■ Provided passage ■
Creative Data Loss
lewiz writes "An interesting article from the BBC about the crazy things people do when they accidentally delete files. Amazingly one guy froze his hard disk in an effort to retrieve files. Real men don't make backups... but, hell, who needs to if you can resurrect them from the dead ;)"
At least for a little bit? It's helped me recover data from other dead drives a number of times.
I had a witty well worded rsponse to this article but I forgot to hit 'submit'. Could the admins please recover it for me and place it in the first post position?
"Have you ever thought about just turning off the TV, sitting down with your kids, and hitting them?"
Isn't total bollocks, as we say in Britain. The Fujitsu drives that were failing a couple of years ago could sometimes be revived long enough to back them up using this method. The fault was in the drive electronics, not the physical disk.
When I am king, you will be first against the wall.
I'm surprised to see this - a friend did this successfully to get his hard drive working for a while, and I've seen a fair amount of other people reporting success with it on the internet.
Anyone else?
I actually did that on a WD scsii hard drive last year. It failed on me and had important data on it. I wasn't willing to shill out a few hundred to a few grand to get it fixed, so I found a few articles commenting about how the clicking noise I was hearing was problems related to the mechanics of the drive and there was a chance I could salvage my hard drive by placing in the freezer.
I thought, "Well, the data is lost anyway, so why not?" I put it in a ziplock bag, so not to get the platters all frosty, and left it in overnight. I woke up the next morning and put it back into my computer, and wouldn't you know it, absolutly nothing except for the same clicking errors I heard the day before.
Thanks Internet, you've once again provided me with more information that I really needed.
I've been able to get dead hard drives working again by throwing them on the concrete.
I personally HAVE recovered files using the freezer trick... I managed to salvage the data from a dead IBM Deathstar, a "click of death" WD 20 gigger, a 60gb maxtor which refused to spin up, and a 3.5gb maxtor which wouldnt come up in bios... I find it somewhat dumb that they are dissing the freezer trick, as for dying hdd's it actually works.
I particularly like the story regarding a steel girder that fell upon a laptop during the construction of a building.
The laptop contained the blueprints for the building......
I have no sig yet I must scream.
I'm lucky enough to be able to back up most of my stuff by just plainly copying it from my drive to my USB drive. Then I put my USB drive away. I do this every few months. I guess the smartest thing I can do is invest in a fireproof waterproof lock box, and stick it in an attic.
Every computer repair shop knows about this trick. Generally it's not done in a freezer, however, it's done with circuit cooler. This only works (obviously) if it's a problem with the circuit board and that the heads haven't in fact crashed or have some other mechanical problem. This works because it causes connections to expand and work for the temporary period that they're cold. You can also remove the circuit board from a working hard drive and swap it with the non-working hard drive for a permanent effect. If you have a head crash or other mechanical problem, generally you need the services of a clean room to retrieve the data.
I'm a big tall mofo.
The funniest computer freezing experiment I have seen is this one. Still makes me giggle looking at the site....

■ What the task asks ■
Using the discussion of creative data loss, answer each of the following.
(a) Where was the fault in the Fujitsu drives that were failing a couple of years ago?
(b) What was the WD scsii hard drive put in to keep the platters from getting all frosty?
(c) What did the laptop hit by a steel girder contain?

■ Information shown ■

Relaxed point defects in SrGa2O4 (Pnma)

Each is one defect in a periodic cell, named by the atoms that it adds and removes. Nearby atoms may have rearranged, and its site needn't be the most stable one. Unless it was free, the lattice is the bulk crystal's, which may come from another functional.

Ga in place of one O atom (Ga33O63Sr16, charge -2, atomic moments summing to 0.6 μB), loosely relaxed in r2SCAN:
112
Lattice="-9.3936 -6.0507 0 9.3936 -6.0507 0 0 -6.0507 10.8253" pbc="T T T"
O 1.044 -9.859 0.219
O -8.348 -6.783 0.218
O 0.987 -6.967 0.267
O 0.99 -3.625 0.268
O 4 -9.845 0.811
O -5.393 -6.796 0.812
O 4.1 -6.85 0.941
O 4.1 -3.741 0.937
Ga -0.766 -9.845 1.142
Ga -0.744 -6.85 1.118
Ga 8.629 -6.799 1.143
Ga -0.743 -3.744 1.118
Ga -4.061 -8.317 1.224
Ga 5.334 -8.325 1.225
Ga -4.109 -5.295 1.176
Ga 5.352 -5.296 1.209
O -2.788 -6.802 1.618
Sr 2.262 -5.296 1.57
O -2.788 -3.789 1.62
Sr 2.26 -11.346 1.723
O -2.736 -9.824 1.709
Sr -7.092 -8.305 1.718
Sr 2.3 -8.337 1.716
O 6.659 -6.819 1.712
O -0.24 -5.296 2.3
O -0.22 -11.347 2.375
O -0.242 -8.349 2.379
O -0.24 -2.244 2.379
O -4.907 -8.293 3.111
O 4.486 -8.349 3.111
O -4.939 -5.295 3.068
O 4.478 -5.295 3.112
Sr -2.394 -11.346 3.747
Sr -2.394 -8.324 3.744
Sr 7.001 -8.318 3.744
Sr -2.399 -5.296 3.685
O 1.917 -12.855 3.823
O 1.918 -9.836 3.823
O 1.919 -6.806 3.762
O 1.919 -3.784 3.763
Ga -8.778 -8.327 4.226
Ga 0.616 -8.314 4.226
Ga 0.633 -5.295 4.198
Ga 0.618 -11.345 4.277
Ga -5.437 -9.838 4.281
Ga 3.976 -9.841 4.296
Ga -5.418 -6.799 4.298
Ga 3.955 -6.804 4.281
O -0.682 -12.853 4.645
O -0.683 -9.84 4.647
O -0.681 -6.792 4.592
O -0.681 -3.8 4.593
O 5.777 -9.852 5.167
O -3.618 -9.839 5.23
O -3.617 -6.789 5.167
O 5.774 -6.801 5.23
O -5.755 -11.346 5.587
O 3.643 -11.346 5.597
O -5.74 -8.338 5.579
O 3.652 -8.302 5.578
O 0.699 -14.409 6.179
O 0.692 -11.349 6.246
O 0.699 -8.285 6.178
O 0.71 -5.297 6.168
Ga -3.95 -11.344 6.536
Ga 5.485 -11.343 6.513
Ga -3.912 -8.319 6.5
Ga 5.48 -8.316 6.499
Ga -0.636 -12.883 6.594
Ga -0.637 -9.814 6.596
Ga 8.789 -9.848 6.561
Ga -0.603 -6.796 6.559
O -1.914 -14.388 6.957
O -1.932 -11.347 7.042
Sr 2.422 -9.777 7.048
O -1.913 -8.306 6.958
O -1.873 -5.296 6.987
Sr 2.426 -12.919 7.054
Sr -6.981 -9.858 7.094
Sr 2.414 -6.785 7.096
O -4.468 -12.852 7.737
O 5.084 -12.891 7.67
O -4.468 -9.836 7.737
O 5.081 -9.795 7.669
O 0.208 -15.92 8.486
O 0.033 -13.007 8.453
O 0.035 -9.691 8.454
O 0.213 -6.777 8.486
Sr -2.356 -12.885 9.126
Sr -2.355 -9.81 9.128
Sr 7.151 -9.841 9.116
Sr -2.234 -6.805 9.114
O 2.686 -14.585 9.165
O -6.635 -11.344 9.213
O 2.694 -8.108 9.169
Ga 2.679 -11.345 9.368
Ga 0.465 -11.352 9.512
Ga 0.746 -14.416 9.728
Ga 4.197 -12.938 9.7
Ga -5.383 -12.826 9.669
Ga -8.649 -11.347 9.728
Ga -5.384 -9.854 9.667
Ga 4.179 -9.732 9.691
Ga 0.747 -8.281 9.729
O -4.041 -11.344 10.034
O -4.015 -14.345 10.054
O -4.014 -8.343 10.056
O 5.607 -11.354 10.15
O -1.114 -11.349 10.611
O -1.133 -14.41 10.671
O 8.341 -11.348 10.67
O -1.131 -8.287 10.672

Ga in place of one Sr atom (Ga33O64Sr15, charge +1), loosely relaxed in r2SCAN:
112
Lattice="-9.3936 -6.0507 0 9.3936 -6.0507 0 0 -6.0507 10.8253" pbc="T T T"
O 1.119 -9.988 0.196
O 1.089 -6.842 0.198
O -8.272 -6.65 0.195
O 1.089 -3.749 0.198
Ga -6.897 -5.293 0.402
O 3.832 -9.994 0.724
O -5.561 -6.642 0.723
O 3.988 -6.836 0.815
O 3.987 -3.752 0.816
Ga -0.72 -6.819 1.132
Ga -0.719 -3.768 1.134
Ga -0.75 -9.855 1.172
Ga -4.058 -8.379 1.227
Ga 5.337 -8.262 1.222
Ga 8.646 -6.783 1.173
Ga -4.11 -5.294 1.217
Ga 5.296 -5.295 1.209
O -2.785 -9.845 1.643
O -2.838 -6.826 1.598
O 6.609 -6.794 1.642
O -2.838 -3.761 1.599
Sr 2.278 -5.295 1.712
Sr 2.266 -8.453 1.769
Sr -7.127 -8.186 1.77
O -0.271 -11.343 2.339
O -0.237 -8.325 2.34
O -0.245 -5.294 2.34
O -0.237 -2.261 2.34
O -4.922 -8.301 3.059
O 4.473 -8.339 3.057
O -4.886 -5.295 3.083
O 4.464 -5.294 3.091
Sr -2.418 -5.294 3.73
Sr -2.39 -11.344 3.757
Sr -2.404 -8.314 3.752
Sr 6.99 -8.325 3.752
O 1.91 -6.804 3.814
O 1.91 -3.784 3.814
O 1.919 -12.885 3.866
O 1.92 -9.805 3.866
Ga 0.702 -11.344 4.146
Ga 3.932 -9.859 4.267
Ga -5.448 -9.829 4.302
Ga -8.769 -8.314 4.275
Ga 0.625 -8.324 4.275
Ga -5.464 -6.781 4.268
Ga 3.945 -6.81 4.301
Ga 0.62 -5.293 4.263
O -0.681 -12.87 4.614
O -0.68 -9.821 4.615
O -0.686 -6.802 4.63
O -0.687 -3.787 4.63
O -3.632 -9.831 5.242
O 5.762 -6.808 5.242
O 5.765 -9.835 5.254
O -3.63 -6.804 5.255
O -5.752 -11.345 5.609
O 3.645 -11.345 5.592
O -5.748 -8.323 5.586
O 3.645 -8.316 5.586
O 0.678 -14.382 6.234
O 0.687 -11.344 6.182
O 0.678 -8.306 6.234
O 0.672 -5.292 6.24
Ga -3.929 -11.345 6.525
Ga 5.435 -11.344 6.537
Ga -3.947 -8.309 6.523
Ga 5.446 -8.331 6.522
Ga -0.607 -12.841 6.561
Ga -0.607 -9.848 6.563
Ga 8.747 -9.823 6.581
Ga -0.644 -6.815 6.583
O -1.914 -14.365 7.047
O -1.914 -8.323 7.047
Sr 2.411 -12.852 7.07
O -1.907 -11.344 7.05
Sr -6.988 -9.828 7.087
Sr 2.411 -9.838 7.071
Sr 2.406 -6.812 7.086
O -1.914 -5.294 7.079
O -4.446 -12.861 7.752
O 4.914 -12.865 7.775
O -4.446 -9.829 7.753
O 4.914 -9.823 7.776
O 0.211 -15.864 8.507
O 0.252 -12.855 8.504
O 0.253 -9.836 8.506
O 0.212 -6.828 8.509
Sr 7.05 -9.814 9.147
Sr -2.343 -6.826 9.147
O 2.793 -14.389 9.2
Sr -2.227 -12.86 9.155
O 2.771 -11.347 9.219
Sr -2.226 -9.83 9.155
O 2.794 -8.302 9.201
O -6.569 -11.346 9.267
Ga -5.206 -12.896 9.578
Ga -8.915 -11.345 9.603
Ga -5.207 -9.793 9.578
Ga 0.782 -14.349 9.702
Ga 4.04 -12.85 9.682
Ga 0.774 -11.347 9.72
Ga 4.04 -9.841 9.682
Ga 0.783 -8.342 9.705
O -3.967 -11.345 10.041
O -4.014 -14.342 10.106
O 5.351 -11.347 10.071
O -4.013 -8.351 10.103
O -0.998 -14.425 10.662
O -1.028 -11.345 10.667
O 8.257 -11.345 10.651
O -0.997 -8.265 10.664

Ga in place of one Sr atom (Ga33O64Sr15, charge -1), loosely relaxed in r2SCAN:
112
Lattice="-9.3936 -6.0507 0 9.3936 -6.0507 0 0 -6.0507 10.8253" pbc="T T T"
O 1.064 -9.859 0.136
O -8.33 -6.778 0.14
O 1.076 -6.826 0.177
O 1.075 -3.761 0.179
O 4.027 -9.83 0.746
O -5.367 -6.808 0.748
O 3.997 -6.821 0.777
O 3.998 -3.767 0.778
Ga -0.744 -9.846 1.11
Ga 5.316 -8.321 1.149
Ga -0.74 -6.816 1.112
Ga 8.647 -6.794 1.114
Ga -0.741 -3.773 1.114
Ga -4.077 -8.32 1.151
Ga -4.151 -5.294 1.191
Ga 5.303 -5.296 1.163
Ga 2.219 -11.346 1.433
O -2.799 -9.831 1.607
O -2.78 -6.812 1.607
O 6.594 -6.809 1.609
O -2.779 -3.775 1.608
Sr 2.287 -8.442 1.723
Sr -7.107 -8.2 1.724
Sr 2.287 -5.295 1.678
O -0.303 -11.344 2.331
O -0.232 -8.329 2.323
O -0.226 -5.295 2.324
O -0.232 -2.26 2.325
O -4.923 -8.316 3.071
O 4.471 -8.324 3.071
O -4.843 -5.294 3.1
O 4.466 -5.295 3.069
Sr -2.399 -11.344 3.721
Sr -2.41 -8.317 3.707
Sr 6.983 -8.321 3.708
Sr -2.401 -5.294 3.708
O 1.913 -6.802 3.786
O 1.912 -3.784 3.787
O 1.913 -12.908 3.918
O 1.913 -9.779 3.92
Ga 0.693 -11.344 4.15
Ga 0.627 -5.292 4.227
Ga -5.445 -9.828 4.283
Ga 3.942 -9.849 4.263
Ga -8.776 -8.318 4.258
Ga 0.618 -8.317 4.258
Ga -5.454 -6.79 4.263
Ga 3.95 -6.812 4.283
O -0.693 -12.866 4.608
O -0.692 -9.824 4.608
O -0.684 -6.807 4.613
O -0.684 -3.781 4.614
O -3.625 -9.835 5.222
O 5.774 -9.829 5.231
O -3.621 -6.811 5.229
O 5.769 -6.804 5.222
O -5.753 -11.345 5.579
O 3.651 -11.345 5.583
O -5.74 -8.326 5.587
O 3.654 -8.312 5.587
O 0.68 -14.38 6.219
O 0.683 -11.344 6.177
O 0.681 -8.309 6.219
O 0.692 -5.295 6.191
Ga -3.94 -11.345 6.517
Ga 5.45 -11.345 6.514
Ga -3.94 -8.317 6.516
Ga 5.453 -8.322 6.517
Ga -0.611 -12.848 6.559
Ga -0.611 -9.844 6.56
Ga 8.778 -9.834 6.578
Ga -0.616 -6.811 6.577
O -1.908 -14.368 7.034
O -1.908 -11.345 7.031
O -1.908 -8.323 7.034
O -1.903 -5.295 7.031
Sr 2.411 -12.854 7.06
Sr -6.976 -9.83 7.081
Sr 2.411 -9.835 7.06
Sr 2.418 -6.81 7.082
O -4.451 -12.856 7.732
O 4.933 -12.854 7.734
O -4.451 -9.833 7.731
O 4.933 -9.835 7.735
O 0.229 -15.884 8.474
O 0.242 -12.852 8.486
O 0.242 -9.836 8.486
O 0.228 -6.806 8.474
Sr -2.273 -12.857 9.135
Sr -2.274 -9.833 9.135
Sr 7.105 -9.833 9.13
Sr -2.289 -6.806 9.13
O 2.794 -14.373 9.171
O -6.598 -11.346 9.154
O 2.785 -11.344 9.187
O 2.792 -8.318 9.173
Ga 4.076 -12.859 9.638
Ga -5.3 -12.85 9.627
Ga -5.3 -9.84 9.625
Ga 4.076 -9.827 9.639
Ga 0.763 -14.364 9.691
Ga -8.65 -11.345 9.673
Ga 0.763 -11.343 9.707
Ga 0.761 -8.323 9.693
O -4 -14.378 10.009
O -3.997 -11.346 10.019
O 5.378 -11.345 10.026
O -4 -8.313 10.008
O -1.052 -14.381 10.636
O -1.042 -11.345 10.641
O 8.32 -11.347 10.629
O -1.053 -8.309 10.638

■ Response to the task ■
(a) In the drive electronics, not the physical disk.
(b) A ziplock bag.
(c) The blueprints for the building.